In a case brought by various film studios against the owners of a website which infringed their copyright works, the High Court has held that a copyright owner does not have a proprietary claim against the proceeds of copyright infringement.


In 2010 the Newzbin website was shut down following a court ruling that it had deliberately made available illegal copies of copyright works.  Shortly afterwards, a new website called Newzbin2 came into existence.

In the present action, various film studios (the “Studios”) had already obtained freezing injunctions against the Defendants (including the operator of Newzbin 2, and companies under his control) and then sought a proprietary injunction as the Studios had asserted a proprietary claim against the proceeds of copyright infringement.

Freezing injunctions v proprietary injunctions

The difference between freezing injunctions (or ‘Mareva’ injunctions) and proprietary injunctions was addressed by Millett LK in Ostrich Farming Corporation Ltd v Ketchell  (10 December 1997, unreported). There it was stated that, unlike a freezing injunction, a proprietary injunction “is not designed merely to preserve the defendant's assets so as to be available to meet a judgment; it is designed to protect the plaintiff from having its property expended for the defendant's purposes”. Unlike a freezing injunction, which operates against a defendant personally, a proprietary injunction operates in rem against the assets themselves.

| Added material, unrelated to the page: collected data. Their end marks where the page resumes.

DFT results

Task: estimate the r²SCAN+rVV10 result for a neutral Al atom on Si's site in clean 2×1 reconstruction of Si(001), using a four-dimer slab cell (cell cross-section 1.18 nm² parallel to the surface).
Answer: average Al–host bond length for Al in the sixth atomic layer 2.42 Å and mean length of the Al atom's bonds to the host (in the ninth atomic layer) 2.42 Å

Q: What does r²SCAN+rVV10 give for a neutral Al atom on Ge's site in clean Ge(001)-2×1 (1.28 nm² cell)?
A: The average Al–host bond length for Al in the sixth atomic layer is 2.45 Å and the mean length of the Al atom's bonds to the host (in the ninth atomic layer) is 2.45 Å.

Task: estimate the r²SCAN+rVV10 result for a neutral Al atom on Ga's site in clean GaAs(001)-c(4×4)β surface (cell cross-section 1.28 nm² parallel to the surface).
Answer: average Al–host bond length for Al in the third atomic layer 2.49 Å, mean length of the Al atom's bonds to the host (in the fifth atomic layer) 2.46 Å, mean length of the Al atom's bonds to the host (in the seventh atomic layer) 2.46 Å and mean length of the Al atom's bonds to the host (in the ninth atomic layer) 2.45 Å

In order to obtain a proprietary injunction, the Studios had to demonstrate there was a “serious question to be tried” in relation to their claim of having a proprietary right to the asset in question (i.e. the proceeds of copyright infringement).

Proprietary rights to the proceeds of copyright infringement

To try and establish a proprietary right, the Studios argued that the Defendants held the proceeds of the infringement on constructive trust. Such a remedy existed, they argued, under the Copyright Designs & Patents Act 1988 s.96(2) which (in addition to damages, injunctions and accounts) grants copyright holders relief as is otherwise available. The act of copyright infringement was also likened to that of theft, and the Studios suggesting that the proceeds were held on trust in the same way that stolen monies may be held on trust in a bank account (so long as it is still traceable in equity).

The High Court disagreed with this analogy. The owner who has his monies stolen retains equitable title, but loses legal title. By contrast the copyright owner’s legal and equitable right to the copyright work remain constant throughout infringement. Instead, said the Court, “a copyright infringer is more akin to a trespasser than to the thief”.  The Court developed this analogy, likening the copyright holder’s remedy to that of landowner who has no proprietary claim to fruits of trespass, but must instead rely on restitutionary damages.

Finally, the Studios’ claim had been against the copyright infringers’ total monies, and the Court felt “it might not seem just for even a deliberate wrongdoer to pay a copyright owner the amount of his gross receipts”. The Court also noted the ‘chilling effect’ such a decision would have on activities which carried even the slightest risk of intellectual property infringement.

Comment: The Court’s decision, although probably the most correct route open to it, still seems to rely on tenuous reasoning and seems unfair, particularly in light of the deliberate nature of the Defendants’ alleged wrongdoing. The law of trespass does not comfortably reconcile with the act of online copyright infringement. By having to retreat to analogies with acts of physical trespass, the Court’s decision demonstrates how inadequate the law can be when dealing with acts of digital piracy, even despite the infringement being carried out wilfully and on a massive scale.